In Adaptation, Nicolas Cage stars as Charlie Kaufman, a screenwriter who accepts the job of adapting the book The Orchid Thief—written by Susan Orlean (Meryl Streep). Known for his unique style/voice, Kaufman proudly accepts the job to turn the book into an insightful, character-focused movie, instead of a derivative, plot-driven Hollywood film. Despite his earnest attempts to adapt the book, Kaufman struggles writing the screenplay, because of the book’s minimal characterization.
As he reads The Orchid Thief, movie viewers can see the book unfolding from Susan Orlean’s (author) perspective. She is a journalist doing a story on the plant loving, eccentric John Laroche (Chris Cooper). She recounts Laroche’s life and his adventures into obtaining rare plants from the state preserve and then harboring them in his care. Orlean’s original article on Laroche is further expanded into The Orchid Thief.

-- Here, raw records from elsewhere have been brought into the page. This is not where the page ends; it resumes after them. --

DFT results

| Crystal | Symmetry | System | Functional | Remark | Result |
|---|---|---|---|---|---|
| a-Al2O3 with an OH site density of 7.2 sites/nm² | - | reaction O-H* + Ru(tmm)(CO)3 → O-Ru(CO)3(tmm·H)* (Ru(tmm)(CO)3 = tricarbonyl(trimethylenemethane)ruthenium) at a full inhibitor layer of acetylacetone (enol) (bound by Hacac + OH* → C5H7O2* + H2O; 3.6 per nm²), supercell area of 1.11 nm² | r2SCAN+rVV10 | not checked against measurements; a surface atom is drawn up, over an unknown barrier; one patch of a glass that a learned potential made; the slab has a lower form | adsorbed-product state energy with respect to the isolated reactants 1.62 eV |
| gaseous RuI3 | - | name: ruthenium triiodide | CCSD(T)//ωB97X-D3(BJ) | not checked against measurements; probably a little low, as the bonds to iodine come out too short | vertical electron affinity 3.08 eV; anion vertical detachment energy 3.92 eV |
| AlMe3 adsorbed on α-cristobalite SiO2(101) with 4.9 NH2 per nm² | - | adsorbed as the whole molecule, 0.61 per square nanometre | r2SCAN+rVV10 | the surface is metastable, as it has a lower form | shortest Al-N bond length between adsorbate and surface 2.04 Å; largest change in Al-C bond length on adsorption 0.040 Å |
| reaction Ru(EtCp)(dmpd)* → Ru(dmpd)* + (EtCp)* on Ru(0001) precovered with 3.8 NH per nm² | - | 1.59 nm² cell, dmpd: 2,4-dimethylpentadienyl | rev-vdW-DF2 | this method missed its lab check on clean surfaces' barriers; the saddle is mainly another motion than the bond's breaking | E_TS − E_IS, with the adsorbed reactant as initial state 1.14 eV |
| hydroxylated m-ZrO2(-111) slab carrying 4.5 bridging OH per nm² | - | MoOF4 adsorbed, supercell area of 1.33 nm² | transition-state theory on rev-vdW-DF2//r2SCAN+rVV10 | not checked against measurements; includes a rearrangement of the surface | E_a(molecular desorption, 250 °C) in the Arrhenius rate law 2.44 eV; log10(k_des/s⁻¹) for molecular desorption at 150 °C -10.7; log10(k_des/s⁻¹) for molecular desorption at 250 °C -5.2; log10(k_des/s⁻¹) for molecular desorption at 350 °C -1.4; log10(k_des/s⁻¹) for molecular desorption at 450 °C 1.3 |
| dimer-reconstructed Si(100)-(2×1) surface with each dimer atom capped by one H | - | etch step H2O2(g) → H2O (near the surface, with no covalent bond to it) + O (on the site's own Si and its neighbour Si), with the surface's Si-Si parted (the first reaction of H2O2 near the Si-Si back bond of (*O)(*Si)(*SiH)SiH; O inserted in one of its back bonds), cell area 1.18 nm² | r2SCAN+rVV10 | - | O–O distance at the saddle point, bond broken by the reaction 1.71 Å; lower bound for the TS imaginary mode (magnitude) 344 cm-1 |
| InGaZnO4 (amorphous, low density, 5.24 g/cm³) | - | Ga atom (bonded to 4 O; 1.98 Å from the defect) at an O vacancy holding one H (charge +1; as H on metal; the missing O was bonded to 1 In, 2 Ga and 1 Zn; nearest metals Ga at 2.0 Å, Ga at 2.0 Å, Zn at 2.1 Å, In at 2.4 Å and Zn at 3.7 Å) | LAK on r2SCAN geometries | such values missed their lab check; a learned potential made the glass; the structure isn't a minimum in HSE06 | gallium-71 quadrupolar coupling C_Q -14.4 MHz |
| hafnium silicate | I41/amd | vacant hafnium site, N↑ − N↓ equivalent to 0 μB at q = -2 and 1 μB at q = -3 | DD-r2SCAN | a lower electronic state was found; one charge is never the lowest (negative U); such values missed their lab check | vertical emission energy for recombination of a conduction band electron with the defect in charge state -2 0.62 eV; vertical hole photoionization energy of the defect in charge state -2 7.96 eV |
| oxygen-deficient Al-doped rutile TiO2 (2 Ti-site Al and 1 O vacancy in 16 f.u.) | - | min-energy config. found, (101) film, +2% biaxial strain, SG P1, ideal rutile axes, monodomain, 0 K, const. strain | LDA | the same calculation in r2SCAN+rVV10 missed its lab check; the rutile cell can't hold a distortion that may lower it; for one orientation of the dopants; seems to include a switch that may be irreversible; the cell is polar, so this may be a frozen ferroelectric's response; r2SCAN+rVV10 missed a lab check of how strain shifts anatase's soft mode; undoped rutile TiO2 comes out much too soft | field-induced polarization perpendicular to the film at 1 MV/cm, for the softer field polarity 26.11 μC cm⁻²; stored energy density U (E = 1 MV/cm, out of plane, softer polarity) 4.82 J/cm³ |
| an adlayer of atomic C on Al/Rh-terminated RhAl(110) | - | 1.01 nm² cell | rev-vdW-DF2 | - | work function at an adsorbate density of 1.0 nm⁻² 5.03 eV; q_Bader per adsorbate (average, 1.0 nm⁻²) -1.64 e; work function at an adsorbate density of 4.0 nm⁻² 5.01 eV; q_Bader per adsorbate (average, 4.0 nm⁻²) -1.17 e; work function at an adsorbate density of 5.9 nm⁻² 5.36 eV; q_Bader per adsorbate (average, 5.9 nm⁻²) -1.14 e |
| gas-phase reaction Al(CH2CHCH2)Cl2 → AlHCl2 + CH2CCH2 | - | - | r2SCAN+rVV10//PBE0-D3(BJ) | the same calculation in ωB97M-V missed its lab check on main-group barriers; a bond opens before this saddle, over an unknown barrier | ΔH‡_298 (single step) 174.9 kJ mol⁻¹ |
| Mo(110) with half a monolayer of O adsorbed at three-fold hollows in a (2×1) pattern | - | Ru atom (bonded to 8 C) of intact adsorbed RuCpEt(CO)2, adsorbed at a surface density of 0.89 × 10¹⁴ per cm² | RPBE ΔSCF on r2SCAN+rVV10 geometries | not checked against measurements; less sure for a transition metal in a compound | core-level Ru 3d5/2 binding-energy shift (relative to Ru bonded to 8 C in gaseous RuCpEt(CO)2, after adding the adsorbate-free surface's work function) -1.62 eV |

Meanwhile, while Charlie is reading the book as well as struggling with writer’s block, Charlie’s twin brother, Donald (also played by Nicolas Cage) is spec writing a Hollywood thriller. Donald, who is the opposite of Charlie in terms of personality, has fun writing his script. Donald not only shows enthusiasm for his writing, but also around people and at parties. Charlie, who is shy and self-loathing, has a hard time expressing himself to people, especially to his love interest Amelia (Cara Seymour). With Donald annoying him with questions about his Hollywood script, on top of his depressing mood, Charlie must find a way to adapt the complicated book, without ruining its essence.
Adaptation is written by Charlie Kaufman and directed by Spike Jonze. The movie is based on Kaufman’s actual struggles in adapting The Orchid Thief to the big screen. Like the character in the film, Kaufman struggled with writer’s block. To finish the script and put a nice twist on it, he added himself, a fictional twin brother, and author Susan Orlean in the movie to add meta elements to the film. As a result, Adaptation is a thought-provoking film with a mix of subtext elements and social commentary.
As indicated, Charlie Kaufman infuses the Adaptation script with his real-life experiences of adapting the book. By choosing to veer off into a different direction, instead of faithfully adapting the book, Kaufman creates something truly rewarding to see. Watching the characters onscreen feels like watching a pseudo-documentary, with talented actors playing the roles of real-life Kaufman and Orlean. However, by Kaufman choosing to go in this direction, the film’s narrative may confuse casual viewers on what is happening. For those who are not aware of the subtextual and production details of the film may not fully enjoy Adaptation. Nevertheless, the film is still a thought-provoking film that raises questions on the quality of Hollywood movies.
Real-life Kaufman juxtaposes Hollywood and Independent (Indie) Cinema by way of Charlie and Donald. In the film, not only are Charlie and Donald opposites of each other, they also represent the different forms of cinema. Charlie desires to make an indie, character-driven movie about how characters (and flowers) exist in our world, whereas Donald wants to make plot-driven Hollywood movies. What Kaufman does so well is that he illustrates the strengths and flaws of both Hollywood and Indie Cinema, giving viewers an inside look into the world of screenwriting and the obstacles associated with it. To that end, Kaufman successfully creates an interesting dynamic between the two forms.
Not only is the writing good, but the acting is superb as well. All actors in the film deliver top-notch work. Nicolas Cage delivers a strong performance as Charlie and Donald, respectively. The actor showcases his great talent by capturing Charlie’s self-loathing, shy nature, while, at the same time, capturing Donald’s exuberant personality. To that end, Cage successfully distinguishes the two brothers, making it easy for viewers to perceive which is which onscreen.
Meryl Streep uses her excellent acting talent to portray Orlean. Streep captures Orlean’s inquisitive, sad, and caring sides, all through top-notch character acting. Also, Streep evokes a yearning nature in the character, making it clear to viewers that Orlean is longing for something truly great in her life.
While both Cage and Streep are great in the film, Chris Cooper, as John Laroche, is the standout in the film. As Laroche, Cooper conveys his eccentric, rude, and damaged sides. With Cooper in the role, he successfully embodies Laroche, making the character complex and, at the same time, likable.
With a good balance of superb acting, intriguing social commentary, and meta elements, Adaptation is a well-made comedy-drama from the creative mind of Charlie Kaufman.